■ EXERCISE ■
Nothing is needed except the lines below that run from the one with "μ_B/atom | - |" through the one with "C12H10Cl2HgN2O4 | P-1", repeated exactly.

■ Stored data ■
-----

First-principles data

| compound | space group | case | method | remark | result | observed |
|---|---|---|---|---|---|---|
| Cl1 F3 Ge1 | Cmc2_1 | P = 4 GPa | rVV10 | without LO-TO splitting | highest-frequency Γ mode without LO–TO splitting 707 cm^-1 | - |
| Pt1 S8 Ti1 Zr2 | P2/m | under uniaxial strain of +1.2% in the [010] direction | r²SCAN+D3(BJ) | - | V/N 21 Å³ per atom | - |
| Fe1 H1 O1 Se1 | Pm | -3% equibiaxial strain in (010) | revTPSS | doubtful | spin polarization near EF 17.26 % | - |
| Ba2 O9 Sr1 Ti3 | Cm | +3% [001]/[100] shear strain | PBEsol | - | energy difference ΔE with respect to the unstrained lattice 2.949 meV per atom; shear stress 2.912 GPa | - |
| Fe2 Hf1 O1 | Cmmm | FM configuration | AM05 | - | magnetic moment per atom 1.3 μ_B/atom | - |
| Zr2TiMg3 | P4/mmm | - | PBEsol+DMFT | - | maximum long-time d-shell magnetic moment in the paramagnetic phase 0.421 μ_B; maximum instantaneous local moment of a d shell 1.849 μ_B; m*/m_band 1.152 | - |
| N2 Si1 | Pa-3 | - | PBEsol | - | V/N 7 Å³ per atom | - |
| Ga2 Hf6 Pd1 | P-62m | - | mBEEF | - | N(E) within ~0.2 eV of EF 0.896 states/eV per atom | - |
| Cd3 S1 Te2 | Imm2 | - | PBEsol | - | transverse elastic wave velocity in the polycrystal 1.632 km s⁻¹; Debye characteristic temperature from elastic data 174.5 K | - |
| C12H10Cl2HgN2O4 | P-1 | - | r²SCAN+D3(BJ) | - | ΔHf -0.4 eV/atom | - |
| LaInHgTe3 | Cmcm | - | PET-OMat-S (machine-learned potential) | - | V/N 35 Å³ per atom | - |
| Cr1 N4 Ta4 W3 | I4mm | - | r2SCAN | - | unit-cell parameter a 4.329 Å; lattice parameter c 15.49 Å; mass per unit volume 15.83 g/cc; average nearest-neighbor distance ⟨dNN⟩ 2.171 Å; d_min(Cr–first shell) 2.098 Å; largest Cr–ligand distance in the first coordination shell 2.098 Å | - |
| Ag1 Cd1 Cu1 Pb1 Se2 Te2 | P1 | - | PBEsol | - | theoretical electronic band gap 0.0 eV | - |
| CsK2F3 | P-3m1 | - | r2SCAN | - | V/N 21 Å³ per atom | - |
| Ga1 In7 S4 Se4 | P3m1 | +3% equibiaxial strain in (0001) | B1WC | - | theoretical electronic band gap 0.8 eV | - |
| orthorhombic WSnO4 | - | - | HSE06 | - | V/N 14 Å³ per atom | volume = 13.65 Å³/atom (diffraction) |
| S5 Sb8 Se1 Te6 | Pm | - | r²SCAN+D3(BJ) | - | V/N 29 Å³ per atom | - |
| Co2 Cu1 Ni1 | P2_1/m | under uniaxial strain of +1.5% in the [100] direction | EAM (force field) | - | V/N 11 Å³ per atom | - |
| C3 Nb1 Ta1 V2 | R3m | - | HSE06 | - | ΔHf -0.6 eV/atom | - |
| HfVMo2N2 | Amm2 | - | PBEsol+DMFT | - | maximum long-time d-shell magnetic moment in the paramagnetic phase 0.163 μ_B; maximum instantaneous local moment of a d shell 1.781 μ_B; m*/m_band 1.198 | - |
| C20H12N4S4 | C2/c | - | rVV10 | doubtful: the cell isn't fully relaxed | V/N 11 Å³ per atom | volume = 11.37 Å³/atom (293 K, diffraction) |
| Ba1 Co1 Rh1 Sn2 | P4/nmm | - | SevenNet-l3i5 (machine-learned potential) | - | V/N 23 Å³ per atom | - |
| NiAs-type MgTe | P63/mmc | +1.5% biaxial strain in the (0001) plane | LDA (VWN) | - | me* 0.28 m_0 | - |
| h-BN | - | under uniaxial strain of -2.4% in the [1-100] direction | LDA | - | V/N 9 Å³ per atom | unstrained BN (P63/mmc): volume = 9.04 Å³/atom (diffraction) |
| Al1 Pd1 Sr2 | R3m | - | HSE06 | - | N(E) within ~0.2 eV of EF 0.681 states/eV per atom; mean carrier speed at the Fermi energy 4.938 10⁵ m/s; Hill-averaged shear modulus GH 5.25 GPa; Hill-averaged Young's modulus 14.61 GPa; elastic stiffness coefficient c11 38.16 GPa; elastic stiffness coefficient c12 28.94 GPa | - |
| Ba1 Bi2 Zn2 | P-3m1 | - | r2SCAN | - | ΔHf -0.4 eV/atom | - |
| Al1 Co3 Mo1 Nb3 | P-6m2 | - | vdW-DF-C09 | - | N(E) within ~0.2 eV of EF 0.837 states/eV per atom | - |
| C7H4BrNO | P21 | at 2 GPa | HSE06+D3 | - | V/N 11 Å³ per atom | C7H4BrNO (P21) at ambient pressure: volume = 11.71 Å³/atom (100 K, diffraction) |
| La2Si2O7 | C2/m | at 10 GPa | PBEsol | - | V/N 13 Å³ per atom | La2Si2O7 (P-1) at ambient pressure: volume = 13.17 Å³/atom (diffraction) |
| Cu5 Hg1 | Amm2 | - | LDA | doubtful: it relaxed to a cell whose proportions differ from the given one's by over 8% | theoretical electronic band gap 0.0 eV | - |
| Br2 Ge1 Se1 Sr4 | P2/m | - | PET-OMAD-S (machine-learned potential) | without LO-TO splitting | highest-frequency Γ mode without LO–TO splitting 173 cm^-1 | - |
| Ag5Au2SnSb | Imm2 | - | LDA | - | N(E) within ~0.2 eV of EF 0.270 states/eV per atom | - |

-----

■ SOLUTION BELOW ■
| Fe2 Hf1 O1 | Cmmm | FM configuration | AM05 | - | magnetic moment per atom 1.3 μ_B/atom | - |
| Zr2TiMg3 | P4/mmm | - | PBEsol+DMFT | - | maximum long-time d-shell magnetic moment in the paramagnetic phase 0.421 μ_B; maximum instantaneous local moment of a d shell 1.849 μ_B; m*/m_band 1.152 | - |
| N2 Si1 | Pa-3 | - | PBEsol | - | V/N 7 Å³ per atom | - |
| Ga2 Hf6 Pd1 | P-62m | - | mBEEF | - | N(E) within ~0.2 eV of EF 0.896 states/eV per atom | - |
| Cd3 S1 Te2 | Imm2 | - | PBEsol | - | transverse elastic wave velocity in the polycrystal 1.632 km s⁻¹; Debye characteristic temperature from elastic data 174.5 K | - |
| C12H10Cl2HgN2O4 | P-1 | - | r²SCAN+D3(BJ) | - | ΔHf -0.4 eV/atom | - |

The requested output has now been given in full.